Required action:
According to the passage on ANZ home loan deposits, what additional cost might you incur if your deposit is less than 20 per cent of the property value?

Reading passage:
※ ※ ※
How much deposit do I need for a home loan from ANZ?

Like other mortgage lenders, ANZ often prefers a home loan deposit of 20 per cent or more of the property value when you’re applying for a home loan. It may be possible to get a home loan with a smaller deposit of 10 per cent or even 5 per cent, but there are a few reasons to consider saving a larger deposit if possible:

  • A larger deposit tells a lender that you’re a great saver, which could help increase the chances of your home loan application getting approved.
  • The more money you pay as a deposit, the less you’ll have to borrow in your home loan. This could mean paying off your loan sooner, and being charged less total interest.
  • If your deposit is less than 20 per cent of the property value, you might incur additional costs, such as Lenders Mortgage Insurance (LMI).

What is the difference between fixed, variable and split rates?
※ ※ ※
Given entries:
Relaxed point defects in K2SiMg3P4 (Ibam)

Each is one defect in a periodic cell, named by the atoms that it adds and removes. Nearby atoms may have rearranged, and its site needn't be the most stable one. Unless it was free, the lattice is the bulk crystal's, which may come from another functional.

One P vacancy (K12Mg18P23Si6, charge -3), loosely relaxed in r2SCAN:
59
Lattice="0 11.8448 0 8.8763 5.9224 -6.9572 -8.8763 5.9224 -6.9572" pbc="T T T"
P -1.734 16.438 -11.873
P -1.424 10.157 -11.781
P 1.67 19.051 -11.715
Mg 0.374 13.995 -11.401
Si 0.036 11.546 -10.568
Mg -2.884 11.757 -10.457
Si -3.005 17.716 -10.487
Mg 2.913 9.027 -10.419
Mg 2.688 12.06 -10.366
Mg -2.742 14.693 -10.448
Mg 0.056 17.387 -10.406
Mg -3.01 20.652 -10.357
Mg 2.897 14.875 -10.347
Si 3.033 17.85 -10.323
Mg -0.037 20.428 -10.326
P -1.139 13.099 -9.252
P -4.633 10.49 -9.052
P -4.261 16.355 -9.092
P 4.386 19.278 -9.111
P 1.263 10.29 -8.965
P -1.698 18.938 -9.038
P 4.699 13.29 -8.935
P 1.869 16.616 -8.853
K 7.057 7.469 -7.127
K 1.459 13.315 -7.142
K -1.438 10.519 -7.011
K 4.39 10.537 -6.98
K -4.503 13.277 -6.97
K -1.437 16.371 -6.975
K -4.408 7.406 -6.912
K 1.552 7.413 -6.942
K -7.387 10.52 -6.945
K 4.522 16.253 -6.867
K 7.413 13.236 -6.809
K -7.599 16.611 -6.754
P -1.254 13.27 -4.89
P 1.621 4.615 -4.792
P -4.408 4.783 -4.788
P 4.285 7.205 -4.819
P -1.682 7.347 -4.787
P 1.312 10.52 -4.834
P -4.551 10.6 -4.767
P 4.486 13.195 -4.824
Mg -2.992 14.881 -3.6
Si 2.966 5.919 -3.46
Mg -0.035 5.978 -3.457
Mg 0.008 8.876 -3.451
Mg 3.027 8.93 -3.485
Si 0.027 11.902 -3.5
Mg -2.9 11.953 -3.498
Mg 2.918 14.745 -3.478
Mg -0.023 3.073 -3.445
Si -3.019 6.051 -3.403
Mg -2.968 9.036 -3.399
Mg 2.943 11.833 -3.409
P -1.701 4.628 -2.144
P 1.671 7.289 -2.12
P -1.26 10.591 -2.117
P 1.277 13.222 -2.097

One Si vacancy (K12Mg18P24Si5, charge -3, atomic moments summing to 0.5 μB), relaxed in r2SCAN:
59
Lattice="0 11.8448 0 8.8763 5.9224 -6.9572 -8.8763 5.9224 -6.9572" pbc="T T T"
P -1.465 10.242 -12.027
P 1.46 13.441 -12.021
P -1.713 16.433 -11.767
P 1.711 19.101 -11.768
Mg 2.97 14.776 -10.573
Mg -2.971 20.757 -10.576
Mg -0.003 8.985 -10.436
Mg -2.577 11.846 -10.436
Mg 2.601 11.843 -10.436
Mg -0.004 14.704 -10.435
Si -3.016 17.768 -10.436
Mg -0.001 17.767 -10.436
Si 3.012 17.766 -10.436
Mg 2.97 8.911 -10.299
Mg -2.972 14.778 -10.292
P -4.544 10.495 -9.124
P 4.549 13.191 -9.122
P 1.71 16.432 -9.104
P -4.364 16.485 -9.058
P -1.712 19.101 -9.103
P 4.358 19.051 -9.055
P 1.462 10.245 -8.85
P -1.466 13.447 -8.844
K -1.433 10.505 -7.083
K 1.434 13.185 -7.084
K 1.54 7.332 -7.023
K 4.392 10.411 -6.999
K -4.383 13.278 -6.999
K -1.541 16.351 -7.024
K -4.484 7.356 -6.915
K -7.336 10.435 -6.892
K 7.337 13.259 -6.891
K 4.494 16.335 -6.916
K 7.443 7.263 -6.832
K -7.44 16.426 -6.833
P -4.518 10.559 -4.86
P 4.514 13.13 -4.857
P -4.327 4.574 -4.793
P 1.686 4.592 -4.819
P -1.68 7.254 -4.816
P 4.332 7.273 -4.79
P 1.266 10.492 -4.841
P -1.271 13.201 -4.84
Mg 0.002 3.038 -3.481
Si -3.035 5.922 -3.479
Mg 0.004 5.922 -3.479
Si 3.044 5.923 -3.479
Mg 0.001 8.807 -3.478
Mg -2.966 8.946 -3.459
Mg 2.965 8.947 -3.501
Mg -2.894 11.844 -3.479
Si -0.005 11.845 -3.479
Mg 2.887 11.846 -3.48
Mg -2.965 14.743 -3.499
Mg 2.965 14.744 -3.457
P -1.68 4.59 -2.142
P 1.686 7.253 -2.139
P -1.27 10.488 -2.118
P 1.267 13.199 -2.117

One interstitial P atom (K12Mg18P25Si6, charge +1), loosely relaxed in r2SCAN:
61
Lattice="0 11.8448 0 8.8763 5.9224 -6.9572 -8.8763 5.9224 -6.9572" pbc="T T T"
P -1.249 10.499 -11.829
P -1.602 16.471 -11.809
P 1.368 13.194 -11.737
P 1.709 19.115 -11.665
Mg -2.97 11.855 -10.605
Mg -2.942 8.957 -10.469
Mg -2.94 14.778 -10.545
Si -2.94 17.773 -10.453
Relaxed structures: P63/mmc Hf2S(10-10) on Fm-3m TaN(100)

3 cells of Hf2S(10-10) on 12 of TaN(100), with [1-210] along [01-2]; the film is strained by +2.2% and −4.3% in the plane and +0.8% along its normal. The learned potential PET-MAD placed the film on the substrate, for up to three pairs of terminations. DFT then relaxed up to 6 Å on each side of the interface, with the rest of the substrate held and the rest of the film rigid, and the same atoms of each slab alone.

The strained slab of P63/mmc Hf2S(10-10) alone (48 Hf and 24 S atoms), relaxed in r2SCAN+rVV10:
72
Lattice="3.1032 9.3095 0 -12.4126 0 0 0 0 25.6" pbc="T T F"
S -6.955 3.05 6.799
S -5.92 6.154 6.799
S -4.886 9.255 6.798
Hf -5.835 1.059 7.936
Hf -9.11 1.937 7.936
Hf -4.8 4.163 7.936
Hf -8.075 5.04 7.936
Hf -3.766 7.266 7.936
Hf -7.041 8.143 7.936
Hf -11.888 1.004 8.949
Hf -3.056 1.992 8.95
Hf -10.854 4.107 8.949
Hf -2.022 5.095 8.95
Hf -9.819 7.21 8.949
Hf -0.987 8.199 8.95
S -7.472 1.498 9.848
S -0.748 3.05 9.828
S -6.438 4.601 9.849
S 0.286 6.153 9.828
S -5.404 7.704 9.848
S 1.32 9.256 9.828
Hf -9.684 0.42 10.872
Hf -5.261 2.576 10.871
Hf -8.65 3.523 10.872
Hf -4.226 5.679 10.871
Hf -7.615 6.627 10.871
Hf -3.192 8.782 10.871
Hf -3.449 0.431 11.849
Hf -11.495 2.565 11.85
Hf -2.415 3.534 11.849
Hf -10.46 5.668 11.85
Hf -1.38 6.638 11.849
Hf -9.426 8.771 11.85
S -1.266 1.498 12.845
S -6.956 3.048 12.756
S -0.232 4.601 12.845
S -5.921 6.152 12.756
S 0.803 7.705 12.845
S -4.887 9.255 12.756
Hf -5.797 1.023 13.769
Hf -9.146 1.972 13.772
Hf -4.763 4.126 13.769
Hf -8.112 5.076 13.772
Hf -3.728 7.23 13.769
Hf -7.077 8.179 13.772
Hf -11.988 1.006 14.756
Hf -2.955 1.99 14.758
Hf -10.953 4.109 14.756
Hf -1.921 5.094 14.758
Hf -9.919 7.212 14.756
Hf -0.886 8.197 14.758
S -0.748 3.05 15.745
S 0.286 6.153 15.745
S 1.32 9.256 15.745
S -7.471 1.498 15.818
S -6.437 4.602 15.818
S -5.402 7.705 15.818
Hf -9.799 0.456 16.634
Hf -5.145 2.538 16.64
Hf -8.764 3.56 16.634
Hf -4.111 5.641 16.64
Hf -7.73 6.663 16.634
Hf -3.076 8.745 16.64
Hf -3.425 0.39 17.668
Hf -11.517 2.61 17.668
Hf -2.391 3.493 17.668
Hf -10.482 5.713 17.668
Hf -1.356 6.596 17.668
Hf -9.448 8.816 17.668
S -1.263 1.502 18.804
S -0.228 4.605 18.804
S 0.806 7.708 18.804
※ ※ ※
Result for this exercise:
Lenders Mortgage Insurance (LMI)